Well-formed Outcomes
In building a Desired State, the quality of the description of the outcomes is important to being able to achieve them.
Assertion: quality of life is dependent upon achieving one’s outcomes in life.
Assertion: the quality (value to the person requesting something) of one’s outcomes is in direct proportion to the well-formedness of the outcome.
Properties of Well-formed Outcomes
Outcomes have the following properties. All of these are necessary in order to make the outcome well-formed.
Specificity: precisely stated action to be performed and result desired from the action. Specific as to outcome, form, place, time, cost, value, person(s):
outcome: what is the desired result from the action? The outcome itself must be stated. A complete picture of the Desired State of the requestor is most useful.
form: what form will the result be needed in?

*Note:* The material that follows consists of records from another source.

WMoSi4 (C2/m, #12) by PBE → DOS within ~0.4 eV of EF 0.131 states/eV per atom
MgCePd (P-62m, #189), indium on the palladium site (In_Pd) (9-fold site), 1 out of 9 by PBEsol → DOS within ~0.4 eV of EF 3.188 states/eV per atom, spin polarization ratio near the Fermi energy 48.36 %, total spin magnetic moment of the cell 6.996 μB, largest single-site spin moment (m_max) 0.681 μB
PdNiSi2 (P2_1/m, #11), gold on the palladium site (Au_Pd), 1 out of 8 by PBE → DOS within ~0.4 eV of EF 0.337 states/eV per atom
Sn3Si5 (R3, #146) by PBE → DOS within ~0.4 eV of EF 0.286 states/eV per atom
CaNi4PbSi2 (P-6m2, #187), neutral vacancy on the lead sublattice (V_Pb), 32 atoms per supercell by PBEsol → DOS within ~0.4 eV of EF 0.604 states/eV per atom
HfNbS4 (P-3m1, #164), bismuth on the sulfur site (Bi_S) (next to 3 Nb), 6.25% Bi doping by PBE+D3(BJ) → DOS within ~0.4 eV of EF 0.353 states/eV per atom
PbGe (F-43m, #216) by optB88-vdW → DOS within ~0.4 eV of EF 0.183 states/eV per atom
NbW (Pm-3m, #221) by PW91 → DOS within ~0.4 eV of EF 0.684 states/eV per atom, ΔH_mix from the Im-3m end members Nb and W -47.56 meV per atom
TaMoSe4 (P-6m2, #187), neutral vacancy on the molybdenum sublattice (V_Mo), 24-atom simulation cell, -0.75% equibiaxial strain parallel to (0001) by optB88-vdW → DOS within ~0.4 eV of EF 0.703 states/eV per atom
CoNiSi4 (P4/mmm), As substituting for Si, under -1% of biaxial strain in the (001) plane, 12.5% As by PBEsol → DOS within ~0.4 eV of EF 0.205 states/eV per atom
Cd6SnSb (P4/mmm, #123) by PBEsol (remark: doubtful) → DOS within ~0.4 eV of EF 0.314 states/eV per atom
La2Ni2In (P4/mbm, #127), neutral nickel-on-indium antisite defect (Ni_In), 30 atoms per supercell by r²SCAN → DOS within ~0.4 eV of EF 0.700 states/eV per atom
TaNbC2 (P-6m2, #187) by PBEsol → DOS within ~0.4 eV of EF 0.423 states/eV per atom
Cd2NF (R-3m, #166), neutral vacancy on the fluorine sublattice (V_F), 28 atoms per supercell by PBEsol (remark: doubtful) → DOS within ~0.4 eV of EF 0.139 states/eV per atom
Ru2Pt (R32, #155), palladium on the ruthenium site (Pd_Ru) (next to 6 Pt and 6 Ru), 1 out of 16 by LDA → DOS within ~0.4 eV of EF 1.209 states/eV per atom
MoCrAl (I4mm, #107), neutral interstitial carbon (C_i), 27 atoms per supercell by PBE (remark: doubtful) → DOS within ~0.4 eV of EF 0.688 states/eV per atom
Al by r²SCAN (remark: doubtful) → DOS within ~0.4 eV of EF 0.401 states/eV per atom
W6MoN7 (P-6m2, #187), chlorine on the nitrogen site (Cl_N) (site 2 of 4), 14.3% Cl doping by r2SCAN+D3(BJ)-ATM → DOS within ~0.4 eV of EF 0.466 states/eV per atom
NbW3S8 (Pmm2, #25), neutral vacancy on the sulfur sublattice (V_S) (site 1 of 4), 24 atoms per supercell by PBE+D3(BJ) (remark: doubtful) → DOS within ~0.4 eV of EF 0.271 states/eV per atom
TaNbRu6 (P4/mmm) by r2SCAN+rVV10 → DOS within ~0.4 eV of EF 1.077 states/eV per atom
InTe (Fm-3m, #225), neutral vacancy on the tellurium sublattice (V_Te), 32 atoms per supercell by PBEsol → DOS within ~0.4 eV of EF 0.390 states/eV per atom
Co6PdPtSi8 (R3, #146) by PBE → DOS within ~0.4 eV of EF 0.367 states/eV per atom, mixing enthalpy with respect to R3 Co3PdSi4 and R3 Co3PtSi4 -0.409 meV per atom
Hf3Zr3C4N2 (P321, #150) by PBEsol → DOS within ~0.4 eV of EF 0.302 states/eV per atom, mixing enthalpy with respect to P-6m2 HfZrN2 and P-6m2 HfZrC2 20.26 meV per atom
WTiSiGe (Pmm2, #25), neutral germanium-on-tungsten antisite defect (Ge_W), 32 atoms per supercell by r2SCAN+rVV10 → DOS within ~0.4 eV of EF 0.430 states/eV per atom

place: where will the action be performed and where will the result be delivered?
time: when is the result needed and how much time can the action take?

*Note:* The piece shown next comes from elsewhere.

| formula | system | theory | remark | result |
|---|---|---|---|---|
| polar o-phase (Pca21) ZrO₂ (101) film with 8 layers of metal ions and vacuum on both sides | c-axis polarization, per 37 Å² cell: 1 extra Cl⁻ on the positive side, 1 extra H⁺ on the negative side | r2SCAN+rVV10 | not checked against measurements | effective coordination number in cation layer 7, counted from the positively polarized surface 6.4; effective coordination number in cation layer 8, counted from the positively polarized surface 5.0 |
| a free-standing (010) film of 7 cation layers cut from polar orthorhombic (Pca21) Hf0.5Zr0.5O2 | polar axis c, Hf and Zr in alternate planes, bare | r2SCAN+rVV10 | not checked against measurements | cation layer 7 effective coordination number (layers numbered from the higher-vacuum-level side) 5.4 |
| polar o-phase (Pca21) HfO₂ (101) film with 8 layers of metal ions and vacuum on both sides | polar axis along c, under +3% biaxial strain, clean surfaces | r2SCAN+rVV10 | not checked against measurements; it may have no barrier to the lower form; only metastable | effective coordination number in cation layer 7, counted from the positively polarized surface 5.6; effective coordination number in cation layer 8, counted from the positively polarized surface 4.6 |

cost: what is the budget for carrying out the action and the cost of materials for the result?
value: how will the person performing the commitment be compensated and how will the requestor be using the result in future work?
person: who is making the request, the commitment response, carrying out the action, delivering the result, receiving the result, and using the result?
Obtainability: the result must be able to be achieved by the person(s) within the specifications made.
Positive: the commitment is for what is wanted, not what is not wanted. There are no statements of the form “Don’t do …” or “I don’t want…”. A positive outcome is easier and richer to specify than the list of things it isn’t supposed to be.
Appropriate chunk size: the result requested can be negotiated in a single setting. The requestor must be able to use the result delivered
Ecological: the outcome is not harmful to any of those involved, and furthers the goals and needs of the requestor.